Action item
Your output should be the whole listing, identical to the original.

Raw data

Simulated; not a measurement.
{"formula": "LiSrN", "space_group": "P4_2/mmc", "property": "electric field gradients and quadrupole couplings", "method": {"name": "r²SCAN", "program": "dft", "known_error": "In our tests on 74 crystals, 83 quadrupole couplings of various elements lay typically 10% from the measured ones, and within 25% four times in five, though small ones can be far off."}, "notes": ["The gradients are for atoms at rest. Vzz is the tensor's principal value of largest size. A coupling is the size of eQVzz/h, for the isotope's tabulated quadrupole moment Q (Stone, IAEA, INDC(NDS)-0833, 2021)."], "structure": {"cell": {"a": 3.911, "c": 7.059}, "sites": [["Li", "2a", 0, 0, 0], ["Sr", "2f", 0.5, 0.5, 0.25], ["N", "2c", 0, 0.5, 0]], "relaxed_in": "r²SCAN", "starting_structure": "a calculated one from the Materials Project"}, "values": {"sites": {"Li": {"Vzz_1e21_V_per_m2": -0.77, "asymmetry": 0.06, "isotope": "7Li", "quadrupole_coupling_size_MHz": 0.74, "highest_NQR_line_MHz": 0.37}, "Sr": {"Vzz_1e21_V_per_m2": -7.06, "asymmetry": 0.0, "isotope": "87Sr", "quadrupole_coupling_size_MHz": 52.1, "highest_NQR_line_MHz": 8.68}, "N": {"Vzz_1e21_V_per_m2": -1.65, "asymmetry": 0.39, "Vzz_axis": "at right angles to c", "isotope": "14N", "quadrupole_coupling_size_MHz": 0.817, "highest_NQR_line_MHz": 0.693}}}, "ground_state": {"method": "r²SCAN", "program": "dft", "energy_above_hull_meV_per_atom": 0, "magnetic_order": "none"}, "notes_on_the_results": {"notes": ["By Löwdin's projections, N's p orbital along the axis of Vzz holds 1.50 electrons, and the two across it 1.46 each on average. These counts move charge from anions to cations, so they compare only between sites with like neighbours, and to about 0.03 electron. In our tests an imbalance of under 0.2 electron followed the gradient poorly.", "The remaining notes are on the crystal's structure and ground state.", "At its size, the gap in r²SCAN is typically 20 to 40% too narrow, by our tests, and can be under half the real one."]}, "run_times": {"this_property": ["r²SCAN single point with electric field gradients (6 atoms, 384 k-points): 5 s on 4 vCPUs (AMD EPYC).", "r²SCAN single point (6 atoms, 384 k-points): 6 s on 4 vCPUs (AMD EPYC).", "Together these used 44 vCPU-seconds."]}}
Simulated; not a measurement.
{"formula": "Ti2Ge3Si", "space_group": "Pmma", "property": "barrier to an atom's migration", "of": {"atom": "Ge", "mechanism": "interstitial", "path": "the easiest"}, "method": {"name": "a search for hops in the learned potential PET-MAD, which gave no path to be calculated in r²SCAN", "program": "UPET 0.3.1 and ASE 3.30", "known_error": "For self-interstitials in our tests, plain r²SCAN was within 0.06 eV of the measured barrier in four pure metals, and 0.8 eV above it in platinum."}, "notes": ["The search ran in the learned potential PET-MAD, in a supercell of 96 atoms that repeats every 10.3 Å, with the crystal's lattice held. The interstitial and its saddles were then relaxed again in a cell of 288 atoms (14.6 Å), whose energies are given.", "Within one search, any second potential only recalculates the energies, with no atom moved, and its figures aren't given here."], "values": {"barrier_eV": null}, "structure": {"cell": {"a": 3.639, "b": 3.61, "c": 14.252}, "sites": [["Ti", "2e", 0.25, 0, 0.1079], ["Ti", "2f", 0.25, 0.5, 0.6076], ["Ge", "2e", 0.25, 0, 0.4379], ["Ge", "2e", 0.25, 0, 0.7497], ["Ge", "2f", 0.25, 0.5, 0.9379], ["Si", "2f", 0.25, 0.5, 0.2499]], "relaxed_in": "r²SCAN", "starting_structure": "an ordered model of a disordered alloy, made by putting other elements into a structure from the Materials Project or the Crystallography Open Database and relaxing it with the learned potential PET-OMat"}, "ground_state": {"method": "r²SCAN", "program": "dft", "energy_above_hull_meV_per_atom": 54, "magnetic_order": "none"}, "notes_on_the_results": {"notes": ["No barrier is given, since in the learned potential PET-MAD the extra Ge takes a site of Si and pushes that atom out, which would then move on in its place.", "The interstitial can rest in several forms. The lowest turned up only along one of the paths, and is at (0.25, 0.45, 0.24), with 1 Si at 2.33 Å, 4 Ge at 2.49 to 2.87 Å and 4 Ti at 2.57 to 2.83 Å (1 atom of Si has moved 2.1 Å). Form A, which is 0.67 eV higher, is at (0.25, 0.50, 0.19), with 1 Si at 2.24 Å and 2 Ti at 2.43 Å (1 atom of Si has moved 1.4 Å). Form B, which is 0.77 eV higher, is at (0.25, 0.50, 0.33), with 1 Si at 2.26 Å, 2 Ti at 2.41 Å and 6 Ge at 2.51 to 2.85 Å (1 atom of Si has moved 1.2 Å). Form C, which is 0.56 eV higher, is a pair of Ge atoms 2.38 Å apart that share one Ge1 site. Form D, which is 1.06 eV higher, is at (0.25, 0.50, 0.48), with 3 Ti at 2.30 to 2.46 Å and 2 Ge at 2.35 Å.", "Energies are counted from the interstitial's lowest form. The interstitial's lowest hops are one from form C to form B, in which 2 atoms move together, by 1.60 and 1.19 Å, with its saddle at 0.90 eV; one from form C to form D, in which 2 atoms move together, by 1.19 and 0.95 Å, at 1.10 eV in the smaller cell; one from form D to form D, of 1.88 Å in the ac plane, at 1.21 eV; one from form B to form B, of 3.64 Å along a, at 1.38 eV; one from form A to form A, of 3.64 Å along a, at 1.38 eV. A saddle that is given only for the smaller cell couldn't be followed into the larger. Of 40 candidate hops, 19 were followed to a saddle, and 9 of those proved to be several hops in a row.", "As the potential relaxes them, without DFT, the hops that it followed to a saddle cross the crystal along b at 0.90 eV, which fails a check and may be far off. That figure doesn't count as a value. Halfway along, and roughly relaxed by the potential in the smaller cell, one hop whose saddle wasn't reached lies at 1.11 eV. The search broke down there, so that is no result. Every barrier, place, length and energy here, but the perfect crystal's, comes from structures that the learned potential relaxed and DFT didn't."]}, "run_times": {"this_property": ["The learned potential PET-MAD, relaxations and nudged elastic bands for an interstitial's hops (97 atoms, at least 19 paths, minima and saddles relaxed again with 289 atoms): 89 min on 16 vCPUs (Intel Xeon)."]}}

Task response
Simulated; not a measurement.
{"formula": "LiSrN", "space_group": "P4_2/mmc", "property": "electric field gradients and quadrupole couplings", "method": {"name": "r²SCAN", "program": "dft", "known_error": "In our tests on 74 crystals, 83 quadrupole couplings of various elements lay typically 10% from the measured ones, and within 25% four times in five, though small ones can be far off."}, "notes": ["The gradients are for atoms at rest. Vzz is the tensor's principal value of largest size. A coupling is the size of eQVzz/h, for the isotope's tabulated quadrupole moment Q (Stone, IAEA, INDC(NDS)-0833, 2021)."], "structure": {"cell": {"a": 3.911, "c": 7.059}, "sites": [["Li", "2a", 0, 0, 0], ["Sr", "2f", 0.5, 0.5, 0.25], ["N", "2c", 0, 0.5, 0]], "relaxed_in": "r²SCAN", "starting_structure": "a calculated one from the Materials Project"}, "values": {"sites": {"Li": {"Vzz_1e21_V_per_m2": -0.77, "asymmetry": 0.06, "isotope": "7Li", "quadrupole_coupling_size_MHz": 0.74, "highest_NQR_line_MHz": 0.37}, "Sr": {"Vzz_1e21_V_per_m2": -7.06, "asymmetry": 0.0, "isotope": "87Sr", "quadrupole_coupling_size_MHz": 52.1, "highest_NQR_line_MHz": 8.68}, "N": {"Vzz_1e21_V_per_m2": -1.65, "asymmetry": 0.39, "Vzz_axis": "at right angles to c", "isotope": "14N", "quadrupole_coupling_size_MHz": 0.817, "highest_NQR_line_MHz": 0.693}}}, "ground_state": {"method": "r²SCAN", "program": "dft", "energy_above_hull_meV_per_atom": 0, "magnetic_order": "none"}, "notes_on_the_results": {"notes": ["By Löwdin's projections, N's p orbital along the axis of Vzz holds 1.50 electrons, and the two across it 1.46 each on average. These counts move charge from anions to cations, so they compare only between sites with like neighbours, and to about 0.03 electron. In our tests an imbalance of under 0.2 electron followed the gradient poorly.", "The remaining notes are on the crystal's structure and ground state.", "At its size, the gap in r²SCAN is typically 20 to 40% too narrow, by our tests, and can be under half the real one."]}, "run_times": {"this_property": ["r²SCAN single point with electric field gradients (6 atoms, 384 k-points): 5 s on 4 vCPUs (AMD EPYC).", "r²SCAN single point (6 atoms, 384 k-points): 6 s on 4 vCPUs (AMD EPYC).", "Together these used 44 vCPU-seconds."]}}
Simulated; not a measurement.
{"formula": "Ti2Ge3Si", "space_group": "Pmma", "property": "barrier to an atom's migration", "of": {"atom": "Ge", "mechanism": "interstitial", "path": "the easiest"}, "method": {"name": "a search for hops in the learned potential PET-MAD, which gave no path to be calculated in r²SCAN", "program": "UPET 0.3.1 and ASE 3.30", "known_error": "For self-interstitials in our tests, plain r²SCAN was within 0.06 eV of the measured barrier in four pure metals, and 0.8 eV above it in platinum."}, "notes": ["The search ran in the learned potential PET-MAD, in a supercell of 96 atoms that repeats every 10.3 Å, with the crystal's lattice held. The interstitial and its saddles were then relaxed again in a cell of 288 atoms (14.6 Å), whose energies are given.", "Within one search, any second potential only recalculates the energies, with no atom moved, and its figures aren't given here."], "values": {"barrier_eV": null}, "structure": {"cell": {"a": 3.639, "b": 3.61, "c": 14.252}, "sites": [["Ti", "2e", 0.25, 0, 0.1079], ["Ti", "2f", 0.25, 0.5, 0.6076], ["Ge", "2e", 0.25, 0, 0.4379], ["Ge", "2e", 0.25, 0, 0.7497], ["Ge", "2f", 0.25, 0.5, 0.9379], ["Si", "2f", 0.25, 0.5, 0.2499]], "relaxed_in": "r²SCAN", "starting_structure": "an ordered model of a disordered alloy, made by putting other elements into a structure from the Materials Project or the Crystallography Open Database and relaxing it with the learned potential PET-OMat"}, "ground_state": {"method": "r²SCAN", "program": "dft", "energy_above_hull_meV_per_atom": 54, "magnetic_order": "none"}, "notes_on_the_results": {"notes": ["No barrier is given, since in the learned potential PET-MAD the extra Ge takes a site of Si and pushes that atom out, which would then move on in its place.", "The interstitial can rest in several forms. The lowest turned up only along one of the paths, and is at (0.25, 0.45, 0.24), with 1 Si at 2.33 Å, 4 Ge at 2.49 to 2.87 Å and 4 Ti at 2.57 to 2.83 Å (1 atom of Si has moved 2.1 Å). Form A, which is 0.67 eV higher, is at (0.25, 0.50, 0.19), with 1 Si at 2.24 Å and 2 Ti at 2.43 Å (1 atom of Si has moved 1.4 Å). Form B, which is 0.77 eV higher, is at (0.25, 0.50, 0.33), with 1 Si at 2.26 Å, 2 Ti at 2.41 Å and 6 Ge at 2.51 to 2.85 Å (1 atom of Si has moved 1.2 Å). Form C, which is 0.56 eV higher, is a pair of Ge atoms 2.38 Å apart that share one Ge1 site. Form D, which is 1.06 eV higher, is at (0.25, 0.50, 0.48), with 3 Ti at 2.30 to 2.46 Å and 2 Ge at 2.35 Å.", "Energies are counted from the interstitial's lowest form. The interstitial's lowest hops are one from form C to form B, in which 2 atoms move together, by 1.60 and 1.19 Å, with its saddle at 0.90 eV; one from form C to form D, in which 2 atoms move together, by 1.19 and 0.95 Å, at 1.10 eV in the smaller cell; one from form D to form D, of 1.88 Å in the ac plane, at 1.21 eV; one from form B to form B, of 3.64 Å along a, at 1.38 eV; one from form A to form A, of 3.64 Å along a, at 1.38 eV. A saddle that is given only for the smaller cell couldn't be followed into the larger. Of 40 candidate hops, 19 were followed to a saddle, and 9 of those proved to be several hops in a row.", "As the potential relaxes them, without DFT, the hops that it followed to a saddle cross the crystal along b at 0.90 eV, which fails a check and may be far off. That figure doesn't count as a value. Halfway along, and roughly relaxed by the potential in the smaller cell, one hop whose saddle wasn't reached lies at 1.11 eV. The search broke down there, so that is no result. Every barrier, place, length and energy here, but the perfect crystal's, comes from structures that the learned potential relaxed and DFT didn't."]}, "run_times": {"this_property": ["The learned potential PET-MAD, relaxations and nudged elastic bands for an interstitial's hops (97 atoms, at least 19 paths, minima and saddles relaxed again with 289 atoms): 89 min on 16 vCPUs (Intel Xeon)."]}}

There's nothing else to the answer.